Linear feet of shelf space occupied: 212
Number of Containers: 514
Approximate number of items: ?????
In addition to a catalog of the company's archives housed at the Library of Congress, the website http://lcweb2.loc.gov/service/music/eadxmlmusic/eadpdfmusic/mu2005.wp.0035.pdf
also provides the following biography of Schmidt:
"Arthur Paul Schmidt was born in Altona, Germany on 1 April 1846 and came to the United States in 1866. He worked for the G.D. Russell publishing house in Boston before opening his own retail and foreign music importing business in 1876. The A.P. Schmidt company soon gained a reputation for publishing works of many distinguished American composers. And, with branches in New York from 1894 to 1937 and in Leipzig from 1889 to 1910, it would become one of the largest music publishing and importing firms in the United States. Mr. Schmidt died on 5 May 1921 but the firm continued until it was absorbed by the Summy-Birchard Company of Evanston, Illinois in 1960. The influence of the A.P. Schmidt Publishing Company on the development and dissemination of American music is immeasurable."

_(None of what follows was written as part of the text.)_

Relaxed structures from a DFT study of an adlayer of SiH on Mo(321)

They can include metastable forms and reference structures, such as a clean host or a free molecule. Learned potentials proposed many of the starting structures, and made any amorphous part.

A slab (HMo66Si), relaxed in rev-vdW-DF2 with the first 30 atoms held:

One aspect to appreciate about Schmidt's championship of American composers in that time is that he did so with little expectation of financial reward. His support extended to composers of the New England school such as Amy Beach, George Whitefield Chadwick, Arthur Foote, John Knowles Paine and Horatio Parker, and also Edward MacDowell (who was more lucrative). He was the first American publisher to publish an American symphony, Chadwick's Symphony No. 2, in 1888. In addition to Amy Beach, women published by Schmidt include Florence Newell Barbour (1866-1946), Marion Bauer (1887-1955), Gena Branscombe (1881-1977), Mabel Daniels (1878-1971), Helen Hopekirk (1856-1945), Lucinda Jewell (1874-?), Margaret Ruthven Lang (1867-1972), Frances McCollin (1892-1960), Edna Rosalind Park, Olga von Radecki (fl. 1882), Anna Priscilla Risher (1875-1946), Clara Kathleen Rogers (1844-1931), and Mildred Weston. A scroll through the music archive pdf (at the website listed above) reveal many less-celebrated names of women: Mildred Adair, Mrs. Crosby Adams, Blanche Ray Alden, Emma Ashford, Alice H. Baker, Mertena Bancroft, Charlotte Barnard, Gertrude Bartlett, Irenee Berger, Helen Lee Bidwell, Sarah Coleman Bragdon, Minna Brinkman, Radie Britain, Gail Ridgway Brown, Kate L. Brown, Mary A. Browne, and Carrie Bullard, just to name those in the A's and B's.
After Schmidt's death, the company continued its enlightened policy towards women, especially as it turned to publishing more "educational" works. In addition to the three works of Kemp Stillings discussed in a previous post (and I just saw a fourth one on the list I hadn't known about till now), pedagogical works by the intriguingly-named Ida Mae Crombie (Scale Stories and three other works-- I don't know why, I just love to say her name), Ruth Laighton (First Steps in Shifting and four other books), Edith Hatch (Melodious Etudes in Double Notes and Octaves, a scale book, and 18 character pieces), and Lillian Shattuck (Bowings for Three-Octave Scales, and The Very First Lesson for Violin) can be found on the archive list. There are other composers with numerous descriptive titles to their credit, but there is no way of telling the instrumentation from the information provided. Field trip...
Speaking of field trips, I did say I would find out how Harvey Whistler's personal music collection ended up at Arizona State University. Jacob Dakon, author of the article from which I quoted extensively, let me know that "it was started by Georgeanna Whistler (his wife) after his death. She was looking for someone to take his music and ASU stepped up to the plate." The collection Jacob started at Ohio State contains Whistler's methods, theses, research articles, personal documents, etc. He says they are waiting for a few boxes from California to complete the collection. If you're in Columbus, stop by and have a look!